Ford Creates Fake Marketing Research Company for "Swap your Ride" Campaign
In a recent blog, Toby Bloomberg complains "What is wrong with marketers and advertisers?"
She points readers to Ford's recent advertising campaign, "Swap Your Ride," which includes a television commercial with this voiceover: "We didn't tell them we were from Ford; we told them it was... market research." The tag line on Ford's website supporting the campaign reads - "No Scripts Or Prompts. Just Real People. Telling Real Stories." (Bloomberg adds slyly, "To a Fake Marketing Research Company.")
Officially: "To ensure the authenticity of the responses, Ford made certain none of the consumers knew beforehand that they were participating in a Ford-sponsored event. To keep its participation under wraps, Ford created a market research company, 'In Home Test Drive Experience LLC,' to recruit almost 90 competitive vehicle owners to evaluate one of 11 Ford vehicles, including a Ford Fusion, Focus, Mustang, Taurus, Edge, Escape, Escape Hybrid, Expedition, Expedition EL, F-150 or F-Series Super Duty during a week-long test drive."

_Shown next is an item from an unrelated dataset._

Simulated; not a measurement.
{"formula": "HfTi3N4", "space_group": "Pm-3m", "property": "lattice thermal conductivity", "of": {"temperature_K": 300}, "method": {"name": "the phonons' Boltzmann equation with three-phonon, four-phonon and isotope scattering but none by electrons, and wave-like tunnelling between branches, on forces from r²SCAN", "program": "The DFT code, phono3py 4.13 and FourPhonon 1.3, with our own scripts for the force constants", "known_error": "In our test on six metals, against the lattice's part in published calculations that have the electrons' scattering, three came within 15% and three were about 2 to 4 times too high, and four carbides and nitrides that we checked for their high values were 4 to 9 times too high."}, "notes": ["The conductivity is the ordered model's. Scattering by disorder is left out, so the disordered alloy's may be several times lower, above all where it mixes unlike masses.", "The conductivity is a mean over directions, for the perfect lattice as it is at 0 K, whether or not that survives to this temperature.", "The force constants were fitted to the forces in 62 randomly displaced supercells, without the long-range forces of Born charges, which need a gap.", "In r²SCAN the crystal has no gap, or one of under 0.1 eV. Heat that electrons carry, which is most of a good metal's, is left out, and so is their scattering of phonons. In our test, InAs, InSb and black phosphorus, whose calculated gaps are under 0.1 eV, came within 13% of their measured conductivities. Cu, TiC and θ-TaN came within 15% of the lattice's part in published calculations that have that scattering, but W was 4 times as high. Al was about 2 to 3.5 times as high as published even without it. TiN, HfN, TaC and NbC, which were checked for their high values, were 4 to 9 times as high as published lattice parts.", "The strongest bonds set the cubic forces' share, which says little of a loosely held atom.", "The carriers' medians are weighted by the heat that each mode carries, and that of the free path needn't be the product of the other two. These medians follow whichever modes still carry the heat, so more scattering can raise them.", "Branches are counted from the lowest at each wavevector.", "The phonons' mesh has 1,331 wavevectors, and a listed mode's share of the heat is that of all its equivalent wavevectors together. The modes nearest Γ also stand for the longer waves that the mesh misses, so their shares, and those of the lowest frequencies, depend on the mesh.", "Tunnelling between branches is in the conductivity, and is left out of the shares of the heat and of the medians. Tunnelling isn't calculated again for any figure in grains, with one isotope or without four-phonon scattering.", "The grains' walls are taken to scatter every phonon.", "The heat capacity and the diffusivity too are the vibrations' alone.", "The supercells' electrons are smeared by 0.2 eV, which weakens any anomaly that comes from the Fermi surface.", "Wavevectors q are in the reciprocal axes of the conventional cell.", "The values leave out spin–orbit coupling."], "caution": "Some of these results are doubtful; see the notes after them.", "values": {"conductivity_W_per_m_K": 24, "isotopically_pure_conductivity_W_per_m_K": 26, "conductivity_in_100_nm_grains_W_per_m_K": 12, "lattice_thermal_diffusivity_mm2_per_s": 7.7, "isochoric_heat_capacity_MJ_per_m3_K": 3.12, "heat_carriers": {"median_free_path_nm": 130, "median_speed_km_per_s": 3.7, "median_lifetime_ps": 35, "percent_of_heat_capacity_that_carries_half_the_heat": 0.95}, "frequency_below_which_heat_is_carried_cm-1": {"50%": 104, "90%": 187}, "percent_of_heat_by_frequency_cm-1": {"0 to 50": 18, "50 to 75": 8, "75 to 100": 21, "100 to 125": 16, "125 to 150": 13, "150 to 175": 10, "175 to 200": 8, "200 to 225": 2, "225 to 250": 1, "over 250": 4}, "percent_of_heat_by_branch": {"1": 37, "2": 14, "3": 29, "4": 5, "5": 6, "6": 2, "7 to 24": 6}, "modes_that_carry_the_most_heat": [{"branch": 3, "at": "q = (1/11, 1/11, 1/11)", "equivalent_wavevectors": 8, "frequency_cm-1": 90, "speed_km_per_s": 7.0, "lifetime_ps": 89, "percent_of_heat": 7.9}, {"branch": 2, "at": "q = (1/11, 0, 0)", "equivalent_wavevectors": 6, "frequency_cm-1": 32, "speed_km_per_s": 4.5, "lifetime_ps": 180, "percent_of_heat": 6.4}, {"branch": 1, "at": "q = (1/11, 0, 0)", "equivalent_wavevectors": 6, "frequency_cm-1": 32, "speed_km_per_s": 4.5, "lifetime_ps": 180, "percent_of_heat": 6.4}, {"branch": 1, "at": "q = (1/11, 1/11, 0)", "equivalent_wavevectors": 12, "frequency_cm-1": 45, "speed_km_per_s": 4.4, "lifetime_ps": 95, "percent_of_heat": 5.7}, {"branch": 1, "at": "q = (3/11, 1/11, 0)", "equivalent_wavevectors": 24, "frequency_cm-1": 94, "speed_km_per_s": 3.5, "lifetime_ps": 70, "percent_of_heat": 3.7}, {"branch": 1, "at": "q = (2/11, 1/11, 0)", "equivalent_wavevectors": 24, "frequency_cm-1": 70, "speed_km_per_s": 4.1, "lifetime_ps": 42, "percent_of_heat": 3.4}, {"branch": 1, "at": "q = (3/11, 2/11, 0)", "equivalent_wavevectors": 24, "frequency_cm-1": 105, "speed_km_per_s": 3.2, "lifetime_ps": 76, "percent_of_heat": 3.3}, {"branch": 3, "at": "q = (1/11, 1/11, 0)", "equivalent_wavevectors": 12, "frequency_cm-1": 76, "speed_km_per_s": 7.3, "lifetime_ps": 18, "percent_of_heat": 2.9}], "heat_capacity_weighted_anharmonic_linewidth_percent_of_frequency": 1.6, "cubic_forces_at_classical_thermal_displacements_percent_of_harmonic": 12, "four_phonon_percent_of_heat_carrying_phonons_scattering": 11, "tunnelling_percent_of_conductivity": 1}, "structure": {"cell": {"a": 4.325}, "sites": [["Hf", "1a", 0, 0, 0], ["Ti", "3c", 0, 0.5, 0.5], ["N", "1b", 0.5, 0.5, 0.5], ["N", "3d", 0.5, 0, 0]], "relaxed_in": "r²SCAN", "starting_structure": "an ordered model of a disordered alloy, made by putting other elements into a structure from the Materials Project or the Crystallography Open Database and relaxing it with the learned potential PET-OMat"}, "ground_state": {"method": "r²SCAN", "program": "dft", "energy_above_hull_meV_per_atom": 37, "magnetic_order": "none"}, "notes_on_the_results": {"notes": ["Its phonons live so long that scattering by electrons, which is left out, may well dominate. So the conductivity may be several times too high, and fall too fast with temperature.", "The conductivity would be 18% higher without four-phonon scattering, and unchanged in the relaxation-time approximation.", "Our own correction for the longest sound waves, which phono3py's mesh samples poorly, gives 11% of the conductivity.", "A separate calculation of its harmonic spectrum, by frozen waves, found no imaginary mode at its own wavevectors.", "The remaining notes are on the crystal's structure and ground state.", "Another structure of this formula, one from Alexandria in space group Cmmm, lies 6 meV per atom below the crystal."]}, "run_times": {"this_property": ["Drawing of randomly displaced supercells: 1 s on 4 vCPUs (AMD EPYC).", "r²SCAN single point, 66 runs: from 10 s (24 atoms, 72 k-points) to 60 s (40 atoms, 48 k-points) on 16 vCPUs, summing to 25 min.", "phono3py and FourPhonon, phonon Boltzmann transport with three-phonon scattering and randomly sampled four-phonon processes, after a fit of force constants to given forces (8 atoms, 1,331 three-phonon q-points): 69 s on 16 vCPUs (AMD EPYC).", "Together these used 7.0 vCPU-hours."]}}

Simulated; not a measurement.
{"formula": "MgSb2Te4", "space_group": "C2/m", "property": "relaxed structure and formation energy", "method": {"name": "r²SCAN+rVV10", "program": "dft"}, "notes": ["A learned potential took the relaxation's first steps, and DFT finished it. No distortion of lower symmetry was looked for, except any that an order of spins or orbitals brings, so the crystal may be unstable against one.", "The values with spin–orbit coupling rest on a further run, with no atom moved. All the others leave it out.", "The hull is built from a list of measured and predicted phases of these elements, in the same method. Most of those were relaxed by a learned potential and then loosely by DFT, which in a few left the potential's cell as it was.", "A label such as Te1 counts that element's sites, in the structure's order.", "The formation energy is relative to hcp Mg, rhombohedral Sb and trigonal Te.", "Without spin–orbit coupling, a narrow gap in r²SCAN+rVV10 of a compound of Sb, Te, Hg or Tl can be too wide as well as too narrow.", "With spin–orbit coupling a gap in r²SCAN+rVV10 is usually too narrow, so it needn't be nearer the real one than the gap without."], "values": {"formation_energy_eV_per_atom": -0.334, "energy_above_hull_meV_per_atom": 52, "cohesive_energy_eV_per_atom": 2.82, "band_gap_eV": 0.76, "gap_is_direct": false, "least_direct_gap_eV": 0.87, "density_g_per_cm3": 5.8, "volume_Å3_per_atom": 31.83, "magnetic_order": "none", "formation_energy_with_spin_orbit_eV_per_atom": -0.324, "band_gap_with_spin_orbit_eV": 0.56, "least_direct_gap_with_spin_orbit_eV": 0.64, "dimensions_of_bonding": 3, "is_polar": false, "nearest_neighbours_Å": {"Mg–Te": 2.94, "Sb–Te": 2.98}, "neighbours": {"Mg": "6 Te (4 at 2.94 and 2 at 3.05 Å) [MgTe₆ octahedron, angles 87 to 93°]", "Sb": "6 Te at 2.98 to 3.19 Å [SbTe₆ octahedron, angles 84 to 94°]", "Te1": "3 Sb (2 at 2.98 and 1 at 3.05 Å) and 1 Mg at 3.05 Å", "Te2": "2 Mg at 2.94 Å and 3 Sb (1 at 3.12 and 2 at 3.19 Å)"}, "shortest_distances_of_other_pairs_Å": {"Mg–Sb": 3.63}, "lowest_mixture_of_other_formulas": [{"formula": "Sb2Te3", "space_group": "R-3m", "share_of_atoms": 0.714, "formation_energy_eV_per_atom": -0.128, "structure_is_from": "the Materials Project"}, {"formula": "MgTe", "space_group": "P6_3mc", "share_of_atoms": 0.286, "formation_energy_eV_per_atom": -1.029, "structure_is_from": "the Materials Project"}], "energy_above_that_mixture_meV_per_atom": 52}, "structure": {"cell": {"a": 15.668, "b": 4.266, "c": 7.464, "beta": 116.71}, "sites": [["Mg", "2a", 0, 0, 0], ["Sb", "4i", 0.2587, 0, 0.2743], ["Te", "4i", 0.1182, 0, 0.4542], ["Te", "4i", 0.3806, 0, 0.0387]], "relaxed_in": "r²SCAN+rVV10", "before_relaxation": {"source": "a calculated one from the Alexandria database", "space_group": "C2/m", "cell": {"a": 15.846, "b": 4.312, "c": 7.582, "beta": 117.07}, "sites": [["Mg", "2a", 0, 0, 0], ["Sb", "4i", 0.2568, 0, 0.2733], ["Te", "4i", 0.1195, 0, 0.4522], ["Te", "4i", 0.3802, 0, 0.0381]]}}, "notes_on_the_results": {"notes": ["Through its 6 Te, Mg shares faces with 2 Sb, edges with 2 Mg, and corners with 12 Sb. Through its 6 Te, Sb shares a face with 1 Mg, edges with 6 Sb, and corners with 6 Mg.", "Another structure of this formula, one from Alexandria in space group R-3m, lies 38 meV per atom below the crystal. That structure has a formation energy of −0.371 eV per atom and 31.2 Å³ per atom, and is listed with 7 atoms in its primitive cell. On its own mesh of k-points, that structure's gap is 0.6 eV in r²SCAN+rVV10 (a full calculation, which looks between those k-points, may find it up to 1 eV narrower, or closed).", "No moments survive from a start with parallel spins.", "The band gap is indirect, from a point near k = (0.01, 0, −0.37) to the zone-boundary point k = (1, 0, 0). The least direct gap lies at a point near k = (0.06, 0, −0.38). Here k is in the reciprocal axes of the conventional cell."], "on_the_method": {"known_error": "On compounds with a large volume per atom in our tests, it missed measured formation enthalpies by 0.06 eV per atom and volumes by 1.7% on average. Its competing phases and elements may have used any of our builds. Put on one zero, their energies agreed within 0.13 meV per atom in nine of ten, but about one magnetic run in fifty ended in another state."}}, "run_times": {"relaxation_and_ground_state": ["The learned potential PET-MAD, first guess at the structure, which DFT may not use (7 atoms): 14 s on 4 vCPUs (AMD EPYC).", "r²SCAN+rVV10 single point, 3 runs (7 atoms): from 8 s (60 k-points) to 16 s (200 k-points) on 4 vCPUs (AMD EPYC), summing to 35 s.", "r²SCAN+rVV10 relaxation (7 atoms, 80 k-points, 8 steps): 10 s on 16 vCPUs (AMD EPYC).", "r²SCAN+rVV10 single point with band energies, 2 runs (7 atoms, 120 k-points): 7 s (bands at 147 k-points) and 10 s (bands at 56 k-points) on 16 vCPUs (AMD EPYC).", "r²SCAN+rVV10 single point with band energies, 2 runs (7 atoms, 120 k-points): 10 s (bands at 10 k-points) and 16 s (bands at 50 k-points) on 4 vCPUs (AMD EPYC).", "r²SCAN+rVV10+SOC single point with band energies, 2 runs (7 atoms, 60 k-points): 9 s (bands at 13 k-points) and 17 s (with a search for the band edges over many further k-points) on 16 vCPUs (AMD EPYC).", "Together these used 19 vCPU-minutes."]}}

As one who has had several opportunities to evaluate vehicles with extended seat time, it's seems easy to love any new car with a full tank of gas that displaces one's own 'ordinary transportation' for a few days. I'm immediately curious to know how many of those "Real People" didn't love their week-long swap, and preferred to keep their own regular ride.
According to official PR, "Swap Your Ride" participants were asked before and after their test-drive experience whether they would be open to purchasing or leasing a Ford vehicle in the future. The results: Purchase consideration following consumers' week-long product evaluation doubled to nearly 80 percent.
Bloomberg also asks: "Is this stealth marketing? Sounds like gray marketing at the very least to me. Not to mention that I feel it discredits the marketing research industry."
She also wonders what will happen the next time Ford (and I add, "or any other manufacturer") conducts "real research." Will respondents, who saw the commercial, assume that they're talking to a 'Fake Marketing Research Company?'
What do you think?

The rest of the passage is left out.